To be clear, Infinity War has an A Cinemascore, so audiences are unquestionably enjoying themselves. There’s never been a movie like this one and that’s hard to overlook. But a portion of the audience is treating the ending as some sort of affront to them and the characters instead of what it actually is: a cliffhanger. Yes, Thanos won this round. Many of the Marvel Cinematic Universe heroes now cease to exist. But, folks. Folks! Do you really think that’s the end of the story? That’s it? They’re dead, Thanos wins, and now we move on? This happens in Marvel’s Infinity Gauntlet comic series, upon which this film is based, as well; Thanos wipes half of the population out of existence after gathering all of the Infinity Gems. Yet, everything is now okay. The way some are reacting is reminding me of the overreaction when the comic version of Captain America was “revealed” to be in Hydra. People revolted like all was exactly as it seemed, this was the new status quo, and they had never encountered compelling fiction, before. To little surprise, the real Cap was never in Hydra, and all is now well.

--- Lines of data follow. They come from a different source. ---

Computed values

compound  space group  functional  formation energy [eV/atom]
triclinic Co-Sn compound Co₂Sn₁₃  #2  r2SCAN  0.1
orthorhombic rubidium cerium cobalt fluoride RbCeCoF₆  #74  r2SCAN+U  -3.4
Rb2HgNpCl6  R-3  r2SCAN+rVV10  -2.0
monoclinic manganese iridium telluride MnIrTe₄  #10  r2SCAN+rVV10  -0.3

optB86b-vdW on r²SCAN geometries run on cobalt disilicide [Fm-3m, cubic], Ta incorporated on the Co sublattice (Ta_Co), rich limits from the elemental reference phases or the onset of spontaneous vacancy formation, neglecting secondary compound phases (remark: not checked against measurements) finished: dissolution energy of Ta from bulk Ta (Co-rich) = 3.01 eV, dissolution energy of Ta from bulk Ta (Si-rich) = 1.66 eV
transition-state theory on rev-vdW-DF2//r²SCAN+rVV10 run on Pt (111), bare, reaction EtOH → C2H5O* + H* (by C-H scission; EtOH = ethanol), 1.07 nm² slab cell, gas phase at 10 Pa (remark: this method missed its lab check on sticking probabilities; its electronic state is in doubt) finished: Arrhenius activation energy of the reaction from the adsorbed state at 250 °C = 0.46 eV, log10 k_fwd (k_fwd in s⁻¹, adsorbed reactant) at 250 °C = 8.8, log10 of the rate constant of the reverse reaction in s⁻¹ at 250 °C = 4.9, log10 of the reaction probability per surface collision at 250 °C = -2.3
Simulation summary

Q: What does ensemble Monte Carlo (on r²SCAN's valleys corrected by HSE06) give for AgInSiSe4 (I-4) (bands: hse06, direction: fastest, kelvin: 300, field: 100, length: 50)?
A: The average electron velocity over the first 50 nm at 100 kV/cm is 2.31 10⁷ cm/s and the longitudinal electron mobility (∥ E, Monte Carlo) is 560 cm²/Vs.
Simulation summary

1. Hg₄Mg₃Se₇ [R3m]: PBEsol elastic constant C44 12.79 GPa, Poisson's ratio (Hill average) 0.368, longitudinal speed of sound in a polycrystal 3.348 km/s, transverse speed of sound in a polycrystal 1.530 km/s, elastic Debye temperature 169.7 K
layer of atomic N on the Si-terminated tetragonal MoSi2(112) surface, nitrogen coverage 4.8 nm⁻² | BEEF-vdW on rescaled rev-vdW-DF2 geometries (remark: the same calculation in rev-vdW-DF2 missed its lab check on pure metals) | mean adsorption energy per N atom (N taken from gaseous NH3 minus 3/2 H2, negative if exothermic): 0.09 eV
Computed values

Ba₃Sb₂P in P6̄2m, temperature: 600, carriers: electrons, doping: 19; r2SCAN; AMSET n-type PF_best/PF_worst at 600 K and the optimal doping for the best axis 198.6; ZT at optimal n-type doping (T = 600 K, assumed κL) 0.59; electron deformation potential 2.8 eV; electronic dielectric constant supplied to AMSET 8.2; relative permittivity εr (static, AMSET input) 13.3; effective PO phonon energy ħω_PO 19 meV
BiIrS in P2₁3, temperature: 600, carriers: electrons, doping: 19; r2SCAN; AMSET n-type PF_best/PF_worst at 600 K and the optimal doping for the best axis 1.0; ZT at optimal n-type doping (T = 600 K, assumed κL) 1.59; electron deformation potential 4.5 eV; electronic dielectric constant supplied to AMSET 19.2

So relax about that ending. Anyone who dissipated at the end can just as easily be brought back. I’m less sure about Loki, Gamora, Heimdall, and Vision. They weren’t killed in the unnatural way that the others were so, when the heroes eventually overcome Thanos, they face the moral dilemma of whether they should bring those specific people back. But that’s what you wanted, right? So many complained that no one died in Civil War. People sit around, watching shows like “The Walking Dead” and “Game of Thrones”, only feeling satisfied if someone dies. Be careful what you wish for! And for those shouting, “But what do I tell my kids?” – uhh . . . all that stuff I just said?

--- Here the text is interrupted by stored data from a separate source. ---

DFT results

orthorhombic Al2In5Sb7 in Imm2, neutral v_Sb (site 2 of 4), vs. pure elements, 28 atoms/cell; SG4 (remark: doubtful: it includes the strain energy of another functional's geometry); formation energy 2.76 eV
triclinic InNaSb in P1, neutral v_In (9-fold site), vs. pure elements, 36 atoms/cell; DFT (PBEsol) (remark: doubtful); formation energy 0.97 eV
trigonal Cu2GeSnY2 in P3m1, neutral v_Y (site 1 of 2), vs. pure elements, 24 atoms/cell; DFT (PBEsol); formation energy 3.48 eV
tetragonal AlV2 in I4/mmm, neutral vanadium-on-Al antisite, Al-rich environment, 27 atoms per supercell; SCAN+rVV10 (remark: doubtful: it includes the strain energy of another functional's geometry); formation energy 1.14 eV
compound	symmetry	functional	result	measured
C12H8AgF6N6P	P-1	r²SCAN+rVV10 shifted to the HSE06 gap	refractive index extrapolated to infinite wavelength 1.91; electronic contribution to the dielectric constant 3.66; long-wavelength birefringence 0.762; Δn at 589 nm 1.230; threshold energy for direct absorption of 1 per micrometer 1.62 eV; calculated onset–gap separation (E_onset − E_gap) 0.02 eV	-
CdTeAt	C2/m	r²SCAN+rVV10 shifted to the HSE06 gap	refractive index extrapolated to infinite wavelength 2.67; electronic contribution to the dielectric constant 7.13; index of refraction at 589 nm 3.11; long-wavelength birefringence 0.621; Δn at 589 nm 0.895; threshold energy for direct absorption of 1 per micrometer 2.16 eV	-
Cr2S2ICl	Pmm2	r²SCAN+rVV10 shifted to the HSE06 gap	refractive index extrapolated to infinite wavelength 2.74; electronic contribution to the dielectric constant 7.52; index of refraction at 589 nm 2.98; long-wavelength birefringence 0.468; Δn at 589 nm 0.448; threshold energy for direct absorption of 1 per micrometer 1.48 eV	-
rubidium thallium cadmium fluoride (Rb2TlCd2F7)	I4/mmm	r²SCAN shifted to the HSE06 gap	refractive index extrapolated to infinite wavelength 1.58; electronic contribution to the dielectric constant 2.49; index of refraction at 589 nm 1.60; long-wavelength birefringence 0.001; Δn at 589 nm 0.001; reciprocal dispersive power 49	-
cotunnite-type calcium fluoride	-	r²SCAN shifted to the HSE06 gap	refractive index extrapolated to infinite wavelength 1.51; electronic contribution to the dielectric constant 2.27; index of refraction at 589 nm 1.51; long-wavelength birefringence 0.004; Δn at 589 nm 0.004; reciprocal dispersive power 100	CaF2 (Fm-3m): refractive index 1.4 (approximate), size of the birefringence 0.0025 (evaporated film, from columnar microstructure, optic axis normal to film); CaF2 (fluorite, Fm-3m): electronic permittivity 2.047 (80 K)
cesium copper tin chloride (CsCu2SnCl8)	P-1	r²SCAN+rVV10 shifted to the HSE06 gap	refractive index extrapolated to infinite wavelength 2.15; electronic contribution to the dielectric constant 4.62; index of refraction at 589 nm 1.94; long-wavelength birefringence 0.583; Δn at 589 nm 0.309; threshold energy for direct absorption of 1 per micrometer 0.96 eV	-
Mg6CdZnO8	P4/mmm	r²SCAN shifted to the HSE06 gap	refractive index extrapolated to infinite wavelength 1.81; electronic contribution to the dielectric constant 3.27; index of refraction at 589 nm 1.84; long-wavelength birefringence 0.006; Δn at 589 nm 0.007; reciprocal dispersive power 44	-
LaBi3O4Cl4	Amm2	r²SCAN shifted to the HSE06 gap	refractive index extrapolated to infinite wavelength 2.23; electronic contribution to the dielectric constant 4.98; index of refraction at 589 nm 2.30; long-wavelength birefringence 0.130; Δn at 589 nm 0.143; reciprocal dispersive power 23	-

In actuality, the ending is a slap to the face of anyone who ever referred to the MCU as predictable. And it’s a slap to the face of anyone who ever criticized their villains. Thanos won. Now the heroes have to show more heart, will, and fortitude than ever before. This story isn’t over. We get an interlude this summer with Ant-Man and the Wasp, a prequel introduction with Captain Marvel in March, and then round two in May of next year (unless Disney moves that one up to April, as well). That’s when the heroes will win. But how fun is it to get a major blockbuster film where the villain comes out as the winner? Enjoy the novelty and bide your time for the rematch.
That’s all that I had on my mind, at the moment. Infinity War far surpassed all of my expectations and I’m anxious to see it many more times and catch little details that I might have missed. To infinity and beyond!